One of the suspects is in his 50s and from Devon while the others are in their early 20s and are from Manchester. They were detained by officers of the new National Crime Agency (NCA) shortly after the FBI arrested Ross Ulbricht - the suspected creator of Silk Road.

The NCA has warned that other people in the UK suspected of being "significant users" of Silk Road will be arrested over the coming weeks.

Keith Bristow, director general at the NCA, said: "These arrests send a clear message to criminals; the hidden Internet isn't hidden and your anonymous activity isn't anonymous. We know where you are, what you are doing and we will catch you."

He went on to say criminals can't completely erase their digital footprints, no matter how technology-savvy they are.

"They will always make mistakes and this brings law enforcement closer to them. These latest arrests are just the start; there are many more to come," Bristow added.

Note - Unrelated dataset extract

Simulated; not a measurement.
{"material": "amorphous Si₅₃Sc₂₇Al₂₀ oxide", "family": "silicate, aluminate and oxynitride glasses", "design": {"Al": 20, "Mg": 0, "Sr": 0, "La": 0, "Y": 0, "Sc": 27, "Ta": 0, "Ti": 0, "nitrogen": 0}, "nominal_atomic_percent": {"Si": 19.17, "Sc": 9.77, "Al": 7.23, "O": 63.83}, "method": "One small cell of this glass, which a learned potential quenched from the melt. r²SCAN in the DFT code relaxed the atoms without spin, in a cell whose volume the potential had set, and HSE06 was run on the result. A gap lies between a cell's highest filled and lowest empty levels at Γ, so tail and defect states count. The formation energy is from the elements' crystals and O₂ and N₂ molecules, with no correction. The quench is many orders of magnitude faster than any real melt's, and the glass has no hydrogen or pores, so a deposited film may be denser or lighter. This composition may crystallise or unmix when it is really melted.", "check_against_measurements": "None of these values has been checked against measurements.", "atoms_in_the_cell": {"Al": 6, "O": 53, "Sc": 8, "Si": 16}, "shows_crystalline_order": false, "formation_energy_ev_per_atom": -3.154, "r2scan_gap_ev": 4.528, "hse06_gap_ev": 5.963, "relaxation": {"converged": true, "steps": 6, "energy_change_ev": -0.114, "largest_force_left_ev_per_angstrom": 0.059}, "structure_from_the_learned_potential": {"cubic_cell_side_angstrom": 10.412, "positions_angstrom": {"Al": [[9.519, 7.328, 9.809], [4.017, 0.912, 0.32], [5.317, 8.262, 5.937], [9.037, 7.441, 2.227], [9.252, 1.18, 9.081], [7.059, 1.03, 1.411]], "O": [[8.011, 1.635, 5.061], [3.577, 6.235, 7.955], [2.748, 2.13, 0.448], [1.037, 8.787, 6.867], [8.552, 7.465, 8.345], [6.555, 10.09, 2.453], [4.341, 0.318, 9.187], [8.74, 5.875, 5.72], [8.174, 1.716, 2.59], [6.359, 9.032, 8.801], [5.248, 7.689, 2.653], [7.068, 4.201, 7.252], [8.072, 6.804, 3.452], [6.078, 5.066, 1.321], [0.239, 2.046, 9.607], [5.103, 2.919, 5.583], [9.379, 9.335, 5.472], [9.14, 9.267, 2.399], [4.039, 7.41, 5.146], [3.393, 10.111, 1.358], [0.494, 0.691, 1.279], [3.31, 5.064, 0.136], [2.423, 2.762, 4.939], [8.332, 6.745, 0.7], [10.321, 2.448, 4.046], [6.373, 9.048, 4.72], [2.589, 6.109, 2.726], [9.665, 4.322, 8.041], [5.531, 1.801, 0.905], [0.86, 0.837, 5.831], [10.09, 8.785, 0.102], [7.859, 4.465, 9.893], [8.235, 4.098, 3.835], [0.8, 3.498, 1.349], [8.043, 2.256, 8.413], [0.322, 6.024, 9.811], [1.88, 4.265, 8.594], [1.866, 8.706, 2.95], [9.656, 0.08, 7.841], [0.253, 6.755, 2.255], [0.835, 6.264, 7.269], [4.263, 8.999, 7.15], [8.452, 0.471, 0.264], [5.995, 0.5, 7.079], [3.677, 4.984, 5.382], [4.207, 3.82, 3.144], [4.166, 9.929, 3.756], [1.934, 0.816, 3.399], [6.209, 5.526, 4.781], [6.267, 7.142, 6.946], [4.624, 3.991, 8.443], [6.342, 6.525, 9.494], [1.114, 7.047, 4.833]], "Sc": [[2.541, 7.379, 6.558], [6.69, 2.194, 6.561], [4.536, 6.08, 3.651], [4.593, 3.726, 1.182], [8.063, 10.126, 4.131], [5.247, 5.121, 6.752], [1.455, 5.294, 1.13], [9.93, 7.314, 6.14]], "Si": [[0.059, 10.044, 6.549], [0.566, 5.164, 8.391], [6.902, 7.574, 8.384], [5.502, 9.128, 3.264], [8.156, 3.884, 8.41], [7.803, 5.568, 4.461], [8.711, 2.573, 3.868], [1.279, 1.72, 4.544], [3.386, 4.898, 8.891], [2.814, 10.005, 2.832], [1.085, 2.101, 0.561], [5.187, 9.98, 8.092], [7.084, 5.676, 0.248], [3.847, 3.502, 4.734], [1.497, 7.184, 3.289], [9.717, 10.04, 1.034]]}}, "structure_relaxed_by_dft": {"cubic_cell_side_angstrom": 10.412, "positions_angstrom": {"Al": [[9.521, 7.338, 9.806], [4.004, 0.895, 0.319], [5.323, 8.3, 5.941], [9.029, 7.435, 2.218], [9.237, 1.195, 9.076], [7.047, 1.019, 1.415]], "O": [[8.04, 1.617, 5.068], [3.564, 6.248, 7.963], [2.749, 2.12, 0.444], [1.037, 8.835, 6.877], [8.535, 7.484, 8.37], [6.551, 10.063, 2.435], [4.338, 0.362, 9.165], [8.712, 5.906, 5.749], [8.148, 1.72, 2.597], [6.345, 9.048, 8.842], [5.232, 7.662, 2.669], [7.061, 4.185, 7.212], [8.081, 6.784, 3.442], [6.119, 5.011, 1.293], [0.232, 2.043, 9.605], [5.11, 2.805, 5.495], [9.366, 9.344, 5.485], [9.143, 9.27, 2.411], [4.041, 7.404, 5.191], [3.431, 10.093, 1.375], [0.489, 0.708, 1.293], [3.333, 5.024, 0.142], [2.407, 2.774, 4.919], [8.324, 6.758, 0.691], [10.32, 2.415, 3.972], [6.38, 9.043, 4.699], [2.572, 6.083, 2.743], [9.671, 4.313, 7.983], [5.521, 1.796, 0.905], [0.805, 0.882, 5.847], [10.1, 8.791, 0.114], [7.887, 4.497, 9.843], [8.233, 4.093, 3.881], [0.822, 3.52, 1.322], [8.027, 2.269, 8.416], [0.299, 6.011, 9.805], [1.88, 4.285, 8.607], [1.905, 8.677, 2.948], [9.619, 0.069, 7.854], [0.248, 6.763, 2.25], [0.836, 6.31, 7.29], [4.265, 9.03, 7.149], [8.452, 0.47, 0.272], [6.053, 0.463, 7.075], [3.724, 4.935, 5.403], [4.199, 3.812, 3.131], [4.179, 9.896, 3.781], [1.955, 0.782, 3.431], [6.204, 5.537, 4.782], [6.267, 7.187, 6.968], [4.629, 4.014, 8.416], [6.314, 6.524, 9.492], [1.107, 7.06, 4.832]], "Sc": [[2.549, 7.449, 6.618], [6.654, 2.184, 6.535], [4.514, 6.082, 3.688], [4.62, 3.701, 1.193], [8.064, 10.131, 4.153], [5.255, 5.18, 6.772], [1.477, 5.299, 1.106], [9.941, 7.31, 6.112]], "Si": [[0.04, 10.066, 6.564], [0.56, 5.167, 8.372], [6.893, 7.596, 8.411], [5.501, 9.107, 3.249], [8.157, 3.892, 8.365], [7.796, 5.576, 4.484], [8.71, 2.568, 3.871], [1.265, 1.713, 4.543], [3.388, 4.9, 8.888], [2.839, 9.982, 2.846], [1.096, 2.11, 0.548], [5.191, 9.992, 8.103], [7.091, 5.673, 0.217], [3.854, 3.467, 4.726], [1.488, 7.167, 3.283], [9.724, 10.045, 1.049]]}}, "run_times": ["a learned potential's quench at 7 K/ps in LAMMPS, 4 melts to a run, 4 runs (398 to 401 atoms): 4,058 to 4,249 s each on 4 vCPUs (AMD EPYC).", "a learned potential's quench of 6 small cells in LAMMPS (80 atoms): 192 s on 4 vCPUs (AMD EPYC).", "r²SCAN relaxation, 6 runs (80 to 83 atoms): 35 to 59 s each on 16 vCPUs (AMD EPYC).", "r²SCAN single point, 6 runs (80 to 83 atoms): 6 to 14 s each on 16 vCPUs (AMD EPYC).", "HSE06 single point, 6 runs (80 to 83 atoms): 14 to 25 s each on 16 vCPUs (AMD EPYC)."]}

Andy Archibald, head of the NCA's National Cyber Crime Unit, said the NCA is committed to tackling the 'dark' or 'deep' web and those who exploit it. He added:

"These criminal areas of the Internet aren't just selling drugs; it's where fraud takes place, where the trafficking of people and goods is discussed, where child abuse images are exchanged and firearms are traded.

Stopping this element of serious and organised crime will go a long way to protecting the public."

It is not clear how much data the NCA possesses – for example whether it can see exactly which products each of the suspects purchased from the site.

While illegal drugs are reported to have made up 70% of the items sold on Silk Road, some other seemingly innocent items have also been up for sale on the site, including digital goods, jewellery and home and garden supplies. However, it seems unlikely the NCA will accept any claims from the suspects that their frequent visits to the site were merely to buy these innocuous goods.